───── EXERCISE TEXT ─────

What do compilers do with compile-time branching?

Solution 1:

TL;DR

There are several ways to get different run-time behavior dependent on a template parameter. Performance should not be your primary concern here, but flexibility and maintainability should. In all cases, the various thin wrappers and constant conditional expressions will all be optimized away on any decent compiler for release builds. Below a small summary with the various tradeoffs (inspired by this answer by @AndyProwl).

Run-time if

Your first solution is the simple run-time if:

template<class T>
T numeric_procedure(const T& x)
{
    if (std::is_integral<T>::value) {
        // valid code for integral types
    } else {
        // valid code for non-integral types,
        // must ALSO compile for integral types
    }
}

It is simple and effective: any decent compiler will optimize away the dead branch.

There are several disadvantages:

  • on some platforms (MSVC), a constant conditional expression yields a spurious compiler warning which you then need to ignore or silence.
  • But worse, on all conforming platforms, both branches of the if/else statement need to actually compile for all types T, even if one of the branches is known not to be taken. If T contains different member types depending on its nature, then you will get a compiler error as soon as you try to access them.

Tag dispatching

Your second approach is known as tag-dispatching:

template<class T>
T numeric_procedure_impl(const T& x, std::false_type)
{
    // valid code for non-integral types,
    // CAN contain code that is invalid for integral types
}    

template<class T>
T numeric_procedure_impl(const T& x, std::true_type)
{
    // valid code for integral types
}

template<class T>
T numeric_procedure(const T& x)
{
    return numeric_procedure_impl(x, std::is_integral<T>());
}

It works fine, without run-time overhead: the temporary std::is_integral<T>() and the call to the one-line helper function will both be optimized way on any decent platform.

The main (minor IMO) disadvantage is that you have some boilerplate with 3 instead of 1 function.

SFINAE

Closely related to tag-dispatching is SFINAE (Substitution failure is not an error)

─────

ASSIGNED TASK: According to the text on compile-time branching, what is the main disadvantage of tag dispatching?

───── DATASET RECORDS ─────

Computed values

| compound | case | functional | remark | result |
|---|---|---|---|---|
| amorphous InGaZnO4 of low density (5.53 g/cm³) | O atom (bonded to 1 In, 1 Ga and 2 Zn; 3.13 Å from the defect) at an O vacancy (charge +2; the missing O was bonded to 3 In and 1 Zn; nearest metals In at 2.2 Å, In at 2.4 Å, In at 2.8 Å, In at 3.3 Å and Zn at 3.5 Å) | r²SCAN | not checked against measurements; a learned potential made the glass; includes a lasting rearrangement of the glass; without the cell's charged background, about 0.2 eV higher per unit of positive charge; with the core hole its sign may differ | initial-state O 1s binding-energy shift (relative to its element's mean in the defect-free film) -0.14 eV; initial-state O 1s binding-energy shift (relative to the same atom without the defect) -0.14 eV |
| In2O3 in the amorphous state | O atom (bonded to 4 In; 2.83 Å from the defect) at an O vacancy (charge +2; the missing O was bonded to 4 In; nearest metals In at 2.1 Å, In at 2.2 Å, In at 2.9 Å, In at 3.0 Å and In at 3.9 Å) | r²SCAN | not checked against measurements; a learned potential made the glass; without the cell's charged background, about 0.2 eV higher per unit of positive charge; with the core hole its sign may differ | initial-state O 1s binding-energy shift (relative to its element's mean in the defect-free film) 0.41 eV; initial-state O 1s binding-energy shift (relative to the same atom without the defect) 0.22 eV |
| amorphous In-Ga-Zn-O (In:Ga:Zn = 2:2:1) | O atom (bonded to 1 In and 2 Ga; 3.80 Å from the defect) at interstitial H (charge -1; as a hydroxyl; nearest metals Ga at 2.3 Å, In at 2.7 Å, Ga at 2.9 Å, In at 2.9 Å and Ga at 2.9 Å) | r²SCAN | not checked against measurements; a learned potential made the glass; metals trap two of the electrons, and in HSE06 such forms are almost never as stable as charge +1; without the cell's charged background, about 0.2 eV higher per unit of positive charge; with the core hole its sign may differ | initial-state O 1s binding-energy shift (relative to its element's mean in the defect-free film) -0.06 eV; initial-state O 1s binding-energy shift (relative to the same atom without the defect) 0.08 eV |
| amorphous In-Ga-Zn-O (In:Ga:Zn = 5:1:3) | O atom (bonded to 1 In and 3 Zn; 2.76 Å from the defect) at an O vacancy (charge +2; the missing O was bonded to 1 In, 1 Ga and 2 Zn; nearest metals Zn at 2.0 Å, Zn at 2.3 Å, In at 2.6 Å, Ga at 2.9 Å and Ga at 3.2 Å) | r²SCAN | not checked against measurements; a learned potential made the glass; includes a lasting rearrangement of the glass; without the cell's charged background, about 0.2 eV higher per unit of positive charge; with the core hole its sign may differ | initial-state O 1s binding-energy shift (relative to its element's mean in the defect-free film) 0.20 eV; initial-state O 1s binding-energy shift (relative to the same atom without the defect) 0.30 eV |
| amorphous In-Ga-Zn oxide (In:Ga:Zn = 1:2:1) | O atom (neighbours Ga at 1.89 Å (which has 4 O), Ga at 1.91 Å (5 O), Zn at 2.14 Å (4 O), In at 2.29 Å (6 O)), defect-free, quenched sample 3 | r²SCAN | not checked against measurements; a learned potential made the glass | initial-state O 1s binding-energy shift (relative to its element's mean in the defect-free film) 0.61 eV |
| amorphous In-Ga-Zn-O (In:Ga:Zn = 5:1:6) | O atom (bonded to 1 In and 3 Zn; 3.01 Å from the defect) at an O vacancy holding one H (charge -1; as H on metal; the missing O was bonded to 1 In, 1 Ga and 1 Zn; nearest metals Ga at 1.6 Å, In at 2.2 Å, Zn at 2.9 Å, In at 3.3 Å and In at 3.5 Å) | r²SCAN | not checked against measurements; a learned potential made the glass; it may ionize in a larger cell; metals trap two of the electrons, and in HSE06 such forms are almost never as stable as charge +1; without the cell's charged background, about 0.2 eV higher per unit of positive charge; with the core hole its sign may differ | initial-state O 1s binding-energy shift (relative to its element's mean in the defect-free film) 0.24 eV; initial-state O 1s binding-energy shift (relative to the same atom without the defect) -0.09 eV |
| amorphous In-Ga-Zn-O (In:Ga:Zn = 3:1:1) | O atom (bonded to 3 In; 2.59 Å from the defect) at an O vacancy (charge +2; the missing O was bonded to 2 In and 2 Zn; nearest metals In at 2.0 Å, Zn at 2.3 Å, Zn at 2.3 Å, In at 3.0 Å and Zn at 3.4 Å) | r²SCAN | not checked against measurements; a learned potential made the glass; includes a lasting rearrangement of the glass; without the cell's charged background, about 0.2 eV higher per unit of positive charge; with the core hole its sign may differ | initial-state O 1s binding-energy shift (relative to its element's mean in the defect-free film) -0.17 eV; initial-state O 1s binding-energy shift (relative to the same atom without the defect) 0.36 eV |
| Ga2O3 in the amorphous state | O atom (neighbours Ga at 1.87 Å (which has 3 O), Ga at 1.87 Å (4 O), Ga at 1.94 Å (5 O); 2.42 Å from the defect) at an O vacancy (charge 0; the missing O was bonded to 3 Ga; nearest metals Ga at 1.3 Å, Ga at 1.7 Å, Ga at 3.0 Å, Ga at 3.2 Å and Ga at 3.3 Å) | r²SCAN | not checked against measurements; a learned potential made the glass; includes a lasting rearrangement of the glass; with the core hole its sign may differ | initial-state O 1s binding-energy shift (relative to its element's mean in the defect-free film) 0.66 eV; initial-state O 1s binding-energy shift (relative to the same atom without the defect) 0.70 eV |
| amorphous In-Ga-Zn-O (In:Ga:Zn = 1:3:2) | O atom (bonded to 2 Ga and 1 Zn; 3.24 Å from the defect) at an O vacancy holding one H (charge +1; as H on metal; the missing O was bonded to 1 In, 1 Ga and 1 Zn; nearest metals Zn at 1.8 Å, In at 2.2 Å, Ga at 2.7 Å, Zn at 3.3 Å and Zn at 3.7 Å) | r²SCAN | not checked against measurements; a learned potential made the glass; without the cell's charged background, about 0.2 eV higher per unit of positive charge; with the core hole its sign may differ | initial-state O 1s binding-energy shift (relative to its element's mean in the defect-free film) 0.07 eV; initial-state O 1s binding-energy shift (relative to the same atom without the defect) 0.04 eV |
| amorphous In-Ga-Zn-O (In:Ga:Zn = 3:1:2) | O atom (of a hydroxyl; neighbours Zn at 2.01 Å (which has 4 O), Ga at 2.04 Å (5 O), Zn at 2.23 Å (5 O); H at 0.987 Å; 0.99 Å from the defect) at interstitial H (charge +1; as a hydroxyl; nearest metals In at 2.5 Å, Zn at 2.5 Å, Zn at 2.5 Å, Ga at 2.7 Å and Ga at 3.0 Å) | r²SCAN | not checked against measurements; a learned potential made the glass; without the cell's charged background, about 0.2 eV higher per unit of positive charge; with the core hole its sign may differ | initial-state O 1s binding-energy shift (relative to its element's mean in the defect-free film) 0.76 eV; initial-state O 1s binding-energy shift (relative to the same atom without the defect) 0.98 eV |
| amorphous In-Ga-Zn-O (In:Ga:Zn = 1:1:4) | O atom (bonded to 1 In, 1 Ga and 2 Zn; 2.98 Å from the defect) at an O vacancy (charge 0; the missing O was bonded to 1 In, 1 Ga and 1 Zn; nearest metals In at 1.9 Å, Zn at 2.0 Å, Ga at 2.0 Å, Zn at 3.2 Å and Zn at 3.3 Å) | r²SCAN | not checked against measurements; a learned potential made the glass; it may ionize in a larger cell; with the core hole its sign may differ | initial-state O 1s binding-energy shift (relative to its element's mean in the defect-free film) -0.01 eV; initial-state O 1s binding-energy shift (relative to the same atom without the defect) 0.27 eV |
| amorphous In-Ga-Zn-O (In:Ga:Zn = 2:1:1) | O atom (bonded to 2 In, 1 Ga and 1 Zn; 2.33 Å from the defect) at interstitial H (charge -1; as H on metal; nearest metals Zn at 1.5 Å, Ga at 2.1 Å, In at 2.6 Å, In at 3.2 Å and Ga at 3.5 Å) | r²SCAN | not checked against measurements; a learned potential made the glass; usually not the lowest form at this charge; without the cell's charged background, about 0.2 eV higher per unit of positive charge; with the core hole its sign may differ | initial-state O 1s binding-energy shift (relative to its element's mean in the defect-free film) 0.21 eV; initial-state O 1s binding-energy shift (relative to the same atom without the defect) -0.15 eV |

─────

WRITTEN REPLY: It needs some boilerplate, with three functions instead of one.